“Persephone Books reprints neglected classics by C20th (mostly women) writers. Each one in our collection of 96 books is intelligent, thought-provoking and beautifully written.”
As you know I love to sit in my boudoir reading. Some of you may have noticed the uniform grey bindings of the books on the shelves just behind my chair.
Persephone Books produce the most beautiful books, ever – totally thought through with care from beginning to end – from the simple grey covers to the endpapers to the quality paper and print to the Forewords and Afterwords written by well-known authors and others relevant to each book’s content or its provenance.
Each book comes complete with its own bookmark.
As long as you keep buying the books – is that a problem? – they send out a lovely printed newsletter “The Persephone Biannually” free of charge twice a year. In the past it was “The Persephone Quarterly” and so I have to wait a bit longer these days for my new copy to arrive – Spring/Summer in April and Autumn/Winter in October. The Biannually is always accompanied by a new bookmark.
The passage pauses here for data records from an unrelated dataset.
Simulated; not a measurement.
{"formula": "CaZnGe", "space_group": "P-6m2", "property": "surface energy and work function", "of": {"face": "(1 0 -1 1)", "terminations": ["Ca, with half a plane of Zn at 0.59 Å and 2 Ge at 1.75 Å beneath it as cut", "Ca, with half a plane of Zn at 0.59 Å and ZnGe at 1.75 Å beneath it as cut"]}, "method": {"name": "r²SCAN on a slab", "program": "dft", "known_error": "In our r²SCAN tests, work functions were 0.2 eV too low on average and up to 0.7 (37 faces of 16 crystals), and five elements' mean surface energies within 21% of measurement; compounds' are untested."}, "notes": ["The surface stress is rough: in our test on one face of a metal, it went from 0.8 to 1.9 N/m with the mesh and the thickness.", "The cut isn't flat, but goes round some atoms.", "The cut breaks 16.1 Ca–Ge (3.20 to 3.27 Å), 16.1 Ca–Zn (3.22 to 3.24 Å) and 5.4 Zn–Ge (2.44 Å) bonds per nm², for the two new faces together.", "The slab's two sides differ, so its energy and stress are their means, and any pair of numbers is in the order of the terminations.", "The slab is bare and stoichiometric. A learned potential (PET-OMat) chose its cut and starting positions, from which r²SCAN relaxed it, with its middle held. A reconstruction may have been missed, and no other thickness was tried."], "caution": "The crystal's structure or ground state is in some doubt; see the notes after the results.", "values": {"mean_surface_energy_J_per_m2": 1.26, "work_function_eV": [2.77, 3.13], "mean_tensile_surface_stress_averaged_over_directions_N_per_m": -0.2, "outer_atoms_move_out_from_slab_middle_A": [{"Ca": 0.0}, {"Ca": -0.38}]}, "structure": {"cell": {"a": 4.229, "c": 12.68}, "sites": [["Ca", "1a", 0, 0, 0], ["Ca", "2g", 0, 0, 0.3347], ["Zn", "1d", "1/3", "2/3", 0.5], ["Zn", "2i", "2/3", "1/3", 0.1663], ["Ge", "1f", "2/3", "1/3", 0.5], ["Ge", "2h", "1/3", "2/3", 0.1718]], "relaxed_in": "r²SCAN", "starting_structure": "a calculated one from the Open Quantum Materials Database", "slab": {"atoms": 27, "thickness_A": 10.6, "surface_cell": {"a": 4.23, "b": 13.37, "gamma": 80.9}}}, "ground_state": {"method": "r²SCAN", "program": "dft", "energy_above_hull_meV_per_atom": 19, "magnetic_order": "none"}, "notes_on_the_results": {"notes": ["Another cut of this face gives 1.08 J/m², as the mean of its two sides.", "The remaining notes are on the crystal's structure and ground state.", "The crystal lies 19 meV per atom above another structure of this formula, one from the Materials Project in space group P6_3/mmc."]}, "run_times": {"this_property": ["The learned potential PET-OMat, first guess at the structure, which DFT may not use (9 atoms): 7 s on 4 vCPUs (AMD EPYC).", "The learned potential PET-OMat, screening and relaxations of candidate slabs, 3 runs (at most 112 atoms): from 65 s (1 face) to 6.0 min (13 faces) on 16 vCPUs (AMD EPYC), summing to 8.8 min.", "r²SCAN relaxation in a fixed cell, 6 runs (cell with vacuum): from 11 s (9 atoms, 81 k-points, 5 steps) to 4.6 min (54 atoms, 18 k-points, 6 steps) on 16 vCPUs, summing to 7.9 min.", "r²SCAN single point, 4 runs (9 atoms): from 23 s (169 k-points, cell with vacuum) to 3.5 min (1,235 k-points) on 4 vCPUs (Intel Xeon), summing to 6.3 min.", "r²SCAN single point, 7 runs: from 30 s (18 atoms, 624 k-points) to 2.4 min (18 atoms, 702 k-points) on 16 vCPUs, summing to 8.1 min.", "Together these used 7.0 vCPU-hours.", "These runs were for 6 cuts of its faces together."]}}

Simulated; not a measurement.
{"formula": "Ag2MoO4", "space_group": "Cm", "property": "band gap", "method": {"name": "HSE06, without phonons or spin–orbit coupling, but for the values that name the coupling", "program": "dft", "known_error": "In our tests on 25 oxides of early transition metals to which it gave 2 to 4 eV, HSE06 missed the measured gap, mostly an edge of absorption, by 0.4 eV on average, and was usually too wide."}, "notes": ["HSE06's band edges were sought on its k-mesh, at points where the ground state's bands lie at or near their edges, and where its own levels pointed to a narrower gap. So a place that symmetry doesn't fix is usually taken from those bands, and is only rough.", "Coordinates of k are in the reciprocal axes of the conventional cell."], "values": {"band_gap_eV": 3.06, "gap_type": "indirect", "valence_top_at": "near k = (0.77, 0, −0.35)", "conduction_bottom_at": "Γ", "least_direct_gap_eV": 3.44, "least_direct_gap_at": "Γ", "band_gap_with_spin_orbit_eV": 3.01}, "measured": ["Measured on Ag2MoO4 (Fd-3m): optical gap 3.38 eV (the highest of five samples, the lowest being 3.30 eV, at an unstated temperature, by diffuse reflectance, on a powder)."], "structure": {"cell": {"a": 5.612, "b": 9.309, "c": 3.966, "beta": 105.6}, "sites": [["Ag", "4b", 0, 0.1857, 0], ["Mo", "2a", 0.4608, 0, 0.4516], ["O", "2a", 0.1295, 0, 0.3884], ["O", "2a", 0.4673, 0, 0.0074], ["O", "4b", 0.1163, 0.3314, 0.5834]], "relaxed_in": "r²SCAN", "starting_structure": "a calculated one from the Alexandria database"}, "ground_state": {"method": "r²SCAN", "program": "dft", "energy_above_hull_meV_per_atom": 52, "band_gap_eV": 1.97, "magnetic_order": "none"}, "notes_on_the_results": {"notes": ["The gap with spin–orbit coupling is HSE06's, less the 0.05 eV that the coupling takes from the gap in r²SCAN on this structure.", "The remaining notes are on the crystal's structure and ground state.", "The crystal lies 52 meV per atom above another structure of this formula, a measured one (COD 7222296) in space group Fd-3m."]}, "run_times": {"this_property": ["HSE06 single point with band energies (7 atoms, 96 k-points, bands at 1 k-point): 11 s on 16 vCPUs (AMD EPYC).", "r²SCAN+SOC single point with band energies (7 atoms, 96 k-points, with a search for the band edges over many further k-points): 14 s on 16 vCPUs (AMD EPYC).", "Together these used 6.7 vCPU-minutes.", "Of these, the runs added for a study of the band edges with spin–orbit coupling (methods run: r²SCAN+SOC) used 3.7 vCPU-minutes.", "A calculation may also rest on runs that weren't added for it."]}}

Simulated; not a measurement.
{"formula": "Na2Mg(CO3)2", "space_group": "R-3", "property": "relaxed structure and ground state", "method": {"name": "PBE+D3", "program": "dft", "in_general": "The crystal is relaxed with density functional theory in a plane-wave PAW code, using PBE+D3, with spin. That is PBE, a GGA functional, with the D3(BJ) correction for dispersion forces. DFT starts from a learned potential's guess (PET-MAD or PET-OMat) where that lies near the starting structure, and from the starting structure too where the guess goes far. A few collinear magnetic orders are tried wherever a moment survives, and the relaxation keeps the starting symmetry unless such an order lowers it. All this is at 0 K, for perfectly ordered crystals, without zero-point energy, spin–orbit coupling or a Hubbard U."}, "structure": {"cell": {"a": 4.952, "c": 16.346}, "sites": [["Na", "6c", 0, 0, 0.1989], ["Mg", "3a", 0, 0, 0], ["C", "6c", 0, 0, 0.4094], ["O", "18f", 0.0434, 0.4494, 0.2559]], "relaxed_in": "PBE+D3", "starting_structure": "a measured one from the Crystallography Open Database", "before_relaxation": {"space_group": "R-3", "cell": {"a": 4.942, "c": 16.406}, "sites": [["Na", "6c", 0, 0, 0.196], ["Mg", "3a", 0, 0, 0], ["C", "6c", 0, 0, 0.41], ["O", "18f", 0.0403, 0.4657, 0.2567]]}}, "values": {"volume_Å3_per_atom": 10.52, "density_g_per_cm3": 2.73, "formation_energy_eV_per_atom": -1.941, "band_gap_eV": 4.53, "least_direct_gap_eV": 4.67, "magnetic_order": "none"}, "measured": ["Measured at an unlisted temperature: a = 4.942 Å and c = 16.406 Å (American Mineralogist 58, 211, 1973; COD 9000298). The relaxed volume is the same. In the measured cell, the relaxed fractional coordinates put every atom within 0.09 Å of its measured place."], "notes_on_the_results": {"notes": ["Relaxed Na₂Mg(CO₃)₂: space group R-3, 11 atoms in the primitive cell, 10.52 Å³ per atom, 2.73 g/cm³", "Neighbours: Na has 6 O (3 at 2.32 and 3 at 2.59 Å) [3 more O at 2.99 Å]. Mg has 6 O at 2.08 Å [MgO₆ octahedron, angles 87 to 93°]. C has 3 O at 1.29 Å. O has 1 C at 1.29 Å, 1 Mg at 2.08 Å and 2 Na at 2.32 and 2.59 Å. The shortest Na–Na distance is 3.05 Å and Na–Mg 3.25 Å.", "Formation energy: −1.941 eV per atom, from bcc Na (space group Im-3m), hcp Mg (space group P6_3/mmc), graphite (space group P6_3/mmc) and O₂ molecules.", "Magnetism: no moments survive from a start with parallel spins.", "Band gap (PBE+D3): 4.53 eV, indirect, from the zone-boundary point k = (0.5, 0, 0.5) to Γ. The least direct gap is 4.67 eV, at Γ. Here k is in the reciprocal axes of the conventional cell."]}, "run_times": {"this_calculation": ["PBE+D3 single point, 2 runs (11 atoms): 7 s (98 k-points, spin-polarised) and 8 s (432 k-points) on 4 vCPUs (Intel Xeon).", "PBE+D3 relaxation (11 atoms, 98 k-points, 7 steps): 9 s on 4 vCPUs (Intel Xeon).", "PBE+D3 single point with band energies, 2 runs (11 atoms, 81 k-points): 5 s (bands at 31 k-points) and 9 s (bands at 139 k-points) on 4 vCPUs (Intel Xeon).", "s-dftd3, D3 dispersion energies at several volumes (11 atoms): 1 s on 4 vCPUs (AMD EPYC).", "Together these used 2.6 vCPU-minutes."]}}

If you request a copy they’ll also send you their latest annual catalogue. Generally this is published to coincide with the Autumn/Winter magazine.
The publishers operate from their own shop premises in Lambs Conduit Street in Bloomsbury which are a delight to visit. Besides their own books they sell copies of the 50 books which they wish they had or wish they could publish and a selection of relevant secondhand titles too. Besides books there are some household textiles, some pottery, cards, postcards and their notebook for sale.
Not all of the books are fiction – there’s some cookery, a gardening book, a book about The Sack of Bath in the 1960s, personal memoirs, biography. I certainly don’t have them all. Books can be ordered online, bought from the shop and from good booksellers. For a small extra payment they’ll gift wrap any book. They make perfect presents.
To keep your interest, just in case it is beginning to wane between book publications, you can sign up for an online Persephone Post to drop into your Inbox every day – mine arrives about 9pm each evening. There is also an online book group forum with a new book under discussion each month and you can receive email offers occasionally.
Then there are the real live discussions, talks, films, tea parties and book groups – usually held in London but they have been known sometimes to travel out of town – even as far as Scotland – and once they even went to New York – to promote their wares and meet their customers.
And what’s best about them is that it was through them that I joined my lovely online reading group of friends around the world in 2004. I have met many of the members, mainly in the UK and mainly in London but also in Stratford upon Avon, Edinburgh, Berlin, Potsdam, Chicago and Massachusetts!
What’s my next Persephone read? In the new year I’ll be reading, along with the group, the latest Dorothy Whipple book to be republished in a smart grey cover – Greenbanks PB95. I already had an ‘original’ copy of the book!
Lovely post, Barbara! We have much to thank Persephone for, don’t we? Not only the books, by any means. I pretty much have my DPhil to thank them for, let alone all the lovely friends I’ve made!
Thank you, Simon. Yes we do! Good luck and thanks for visiting!
This lovely post was very timely for me as yesterday when I read it I was feeling sorry that at a very late stage I hadn’t been able to get to the Persephone Open Day on that very day. Persephone Books are one of the delights of my now three year ‘retirement’. It has also taken me to hugely enjoyable book blogs – eg Jane Brockett, Dove Grey Reader, Book Snob and not forgetting Stuck in a Book of course!
The latest one I’ve come to has been yours and it’s funny because it usually resonates with me in a more personal way eg. I already really, really wanted to go to FM-B exhibition before your post was up, the Geffrye Museum I go every year to the Christmas Past Exhibition and Friends Christmas party, the pile of books on the restaurant table there, with ‘ Interpreters’ on the top of the pile I know the author from way back and I love the walking reminders of my beloved Yorkshire. So thank you MiLady……!
Ann, welcome and what a lovely, lovely comment. Thank you for visiting. So there are more kindred spirits out there than I had expected. I’m sorry you missed the Persephone Party yesterday but there will be more and maybe we’ll be at the same event one day.
Christmas and Persephone forever linked in mind for that wonderful surprise of 6 gift wrapped books from my family as a congrats for getting my OU English degree. BH saw a piece in the paper, rang Nicola and had asked her to choose them, so my first was A Far Cry. Ten years ago now and been reading and loving them ever since. I always choose a lovely book to curl up with on Boxing Day and this year it is Greenbanks, so looking forward to it.
The Christmas connection was totally unintentional on my part. I guess we fans all have our ‘First Time We Heard of Persephone’ memory. My first read was also A Far Cry and I wasn’t that keen but the other two Greenery Street and Little Boy Lost won me over totally! Then I read in the Quarterly that an enterprising attendee from the first Persephone Conference in Cambridge had started an online discussion group – and I have never looked back! Thank you (again).
First Persephones are always fascinating, I think I read The Making of a Marchioness next and there was surely an early Whipple plus Lettice Delmer,less well-known but I remember enjoying it. It’s true, they have given us something very memorable along with special friendships too.